A class-action lawsuit can proceed against the Attorney General of Canada and the governments of Nunavut and the NWT as a result of a teacher who sexually abused students, a Nunavut judge has ruled.
Justice Paul Bychok found that the governments of the NWT and Nunavut owed the plaintiffs, numbering at least 50, a fiduciary duty of care, despite the governments’ objection.
Bychok’s June 15 decision allows for former students of Maurice Cloughley to join a civil suit seeking damages for sexual offences committed between 1967 and 1981 in several Nunavut (then NWT) communities.
Cloughley pleaded guilty to nine sexual offence during a mid-trial plea bargain in 1996. He originally faced 22 counts. He was sentenced to 10 years in prison.
Thirty-seven of Cloughley’s former students have been attempting to launch a civil suit since September 2008. Three of them chose to move forward with a class-action lawsuit in December 2016 on behalf of all victims or their estates.
Bychok stated that “class actions may facilitate access to justice for plaintiffs who otherwise might not be able to afford to prosecute their claim… (it) will enhance the ability of some members of the class — who live in remote communities where there are no resident lawyers — to pursue their claim. Given the ongoing vulnerability of our youth in our remote communities, class action litigation may have a beneficial educational impact (behaviour modification). Class action litigation will certainly permit the court, as well as members of the class, to allocate resources more efficiently than several independent actions.”
Although Nunavut has not passed class action legislation, Bychok ruled that this case meets all the requisite criteria.
In regards to the government’s fiduciary duty of care for the plaintiffs, the judge noted that “Cloughley arrived here very shortly after the Inuit were forced off the land by the authorities and made to live in artificial and newly created remote settlements. It is a fact that the authorities undertook to and did establish and maintain localized health care, housing, schools and law and order in these newly created settlements.
“Henceforth, government exercised colonial power over the Inuit and enforced it, in part, by armed authority… the authorities placed Mr. Cloughley in a position of real authority and power over his young Inuit charges. These Inuit children were extremely vulnerable by the very essence and structure of this student-teacher relationship. Mr.

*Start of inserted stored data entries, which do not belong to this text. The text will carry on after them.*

Relaxed structures: Au2In2Sb

A uniaxial stress strained Au2In2Sb along [11-20]. Positive strain is tensile. Indices refer to the conventional cell of the ordered crystal (P-3m1). The atoms and the rest of the lattice relaxed, so that the only stress is the imposed one.

Au2In2Sb (P-3m1), relaxed in LDA (Quantum ESPRESSO):
{"group": "P-3m1", "cell": {"a": 4.387, "c": 6.822}, "sites": [["Au", "2d", "1/3", "2/3", 0.2125], ["In", "2d", "1/3", "2/3", 0.6388], ["Sb", "1a", 0, 0, 0]]}

Au2In2Sb (P-3m1), relaxed in HSE06 (our DFT code):
{"group": "P-3m1", "cell": {"a": 4.476, "c": 6.962}, "sites": [["Au", "2d", "1/3", "2/3", 0.2126], ["In", "2d", "1/3", "2/3", 0.6404], ["Sb", "1a", 0, 0, 0]]}

Au2In2Sb (P-3m1), -1.5% uniaxial strain along [11-20], relaxed in r2SCAN (our DFT code):
{"group": "C2/m", "cell": {"a": 7.898, "b": 4.412, "c": 6.919, "beta": 90.41}, "sites": [["Au", "4i", 0.1695, 0.5, 0.7846], ["In", "4i", 0.1602, 0.5, 0.3576], ["Sb", "2a", 0, 0, 0]]}

Au2In2Sb (P-3m1), -1.5% uniaxial strain along [11-20], relaxed in PBEsol (our DFT code):
{"group": "C2/m", "cell": {"a": 7.891, "b": 4.402, "c": 6.77, "beta": 90.46}, "sites": [["Au", "4i", 0.1695, 0.5, 0.7884], ["In", "4i", 0.1601, 0.5, 0.3558], ["Sb", "2a", 0, 0, 0]]}

Au2In2Sb (P-3m1), -1.5% uniaxial strain along [11-20], relaxed in HSE06 (our DFT code):
{"group": "C2/m", "cell": {"a": 7.927, "b": 4.409, "c": 6.931, "beta": 90.18}, "sites": [["Au", "4i", 0.1698, 0.5, 0.7874], ["In", "4i", 0.1588, 0.5, 0.3583], ["Sb", "2a", 0, 0, 0]]}

Au2In2Sb (P-3m1), -3% uniaxial strain along [11-20], relaxed in r2SCAN (our DFT code):
{"group": "C2/m", "cell": {"a": 7.995, "b": 4.345, "c": 6.922, "beta": 90.84}, "sites": [["Au", "4i", 0.1713, 0.5, 0.7845], ["In", "4i", 0.1555, 0.5, 0.358], ["Sb", "2a", 0, 0, 0]]}

Au2In2Sb (P-3m1), -3% uniaxial strain along [11-20], relaxed in PBEsol (our DFT code):
{"group": "C2/m", "cell": {"a": 7.958, "b": 4.335, "c": 6.796, "beta": 91.03}, "sites": [["Au", "4i", 0.1709, 0.5, 0.7887], ["In", "4i", 0.1565, 0.5, 0.3574], ["Sb", "2a", 0, 0, 0]]}

Au2In2Sb (P-3m1), -3% uniaxial strain along [11-20], relaxed in HSE06 (our DFT code):
{"group": "C2/m", "cell": {"a": 8.001, "b": 4.342, "c": 6.96, "beta": 90.65}, "sites": [["Au", "4i", 0.1715, 0.5, 0.7877], ["In", "4i", 0.1546, 0.5, 0.3592], ["Sb", "2a", 0, 0, 0]]}

Au2In2Sb (P-3m1), -4.5% uniaxial strain along [11-20], relaxed in r2SCAN (our DFT code):
{"group": "C2/m", "cell": {"a": 8.071, "b": 4.278, "c": 6.94, "beta": 91.14}, "sites": [["Au", "4i", 0.1728, 0.5, 0.7846], ["In", "4i", 0.1514, 0.5, 0.3589], ["Sb", "2a", 0, 0, 0]]}

Au2In2Sb (P-3m1), -4.5% uniaxial strain along [11-20], relaxed in PBEsol (our DFT code):
{"group": "C2/m", "cell": {"a": 8.026, "b": 4.268, "c": 6.822, "beta": 91.45}, "sites": [["Au", "4i", 0.1725, 0.5, 0.7889], ["In", "4i", 0.1527, 0.5, 0.3587], ["Sb", "2a", 0, 0, 0]]}

Au2In2Sb (P-3m1), -4.5% uniaxial strain along [11-20], relaxed in LDA (Quantum ESPRESSO):
{"group": "C2/m", "cell": {"a": 7.917, "b": 4.195, "c": 6.807, "beta": 91.78}, "sites": [["Au", "4i", 0.1724, 0.5, 0.7874], ["In", "4i", 0.1527, 0.5, 0.3619], ["Sb", "2a", 0, 0, 0]]}

Au2In2Sb (P-3m1), -4.5% uniaxial strain along [11-20], relaxed in HSE06 (our DFT code):
{"group": "C2/m", "cell": {"a": 8.097, "b": 4.275, "c": 6.966, "beta": 91.15}, "sites": [["Au", "4i", 0.1737, 0.5, 0.7879], ["In", "4i", 0.15, 0.5, 0.3594], ["Sb", "2a", 0, 0, 0]]}

Au2In2Sb (P-3m1), -4.5% uniaxial strain along [11-20], other dimensions held, relaxed in r2SCAN (our DFT code):
{"group": "C2/m", "cell": {"a": 7.758, "b": 4.278, "c": 6.942, "beta": 90.0}, "sites": [["Au", "4i", 0.1711, 0.5, 0.7884], ["In", "4i", 0.1568, 0.5, 0.3644], ["Sb", "2a", 0, 0, 0]]}

Au2In2Sb (P-3m1), -4.5% uniaxial strain along [11-20], other dimensions held, relaxed in PBEsol (our DFT code):
{"group": "C2/m", "cell": {"a": 7.741, "b": 4.268, "c": 6.798, "beta": 90.0}, "sites": [["Au", "4i", 0.1713, 0.5, 0.7921], ["In", "4i", 0.1568, 0.5, 0.3631], ["Sb", "2a", 0, 0, 0]]}

Au2In2Sb (P-3m1), -4.5% uniaxial strain along [11-20], other dimensions held, relaxed in HSE06 (our DFT code):
{"group": "C2/m", "cell": {"a": 7.753, "b": 4.275, "c": 6.962, "beta": 90.0}, "sites": [["Au", "4i", 0.1709, 0.5, 0.7905], ["In", "4i", 0.1569, 0.5, 0.3658], ["Sb", "2a", 0, 0, 0]]}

Cloughley abused his authority and power over these children,” Bychok wrote in his decision.
Finally, Bychok also insisted that this class-action lawsuit be posted as a notice at homeless shelters for men and women in Montreal, Ottawa, Winnipeg and Edmonton to increase the chances that other victims are made aware and can participate.
“There are many reasons why people find themselves homeless; including mental health issues and ongoing trauma from childhood sexual abuse,” Bychok stated.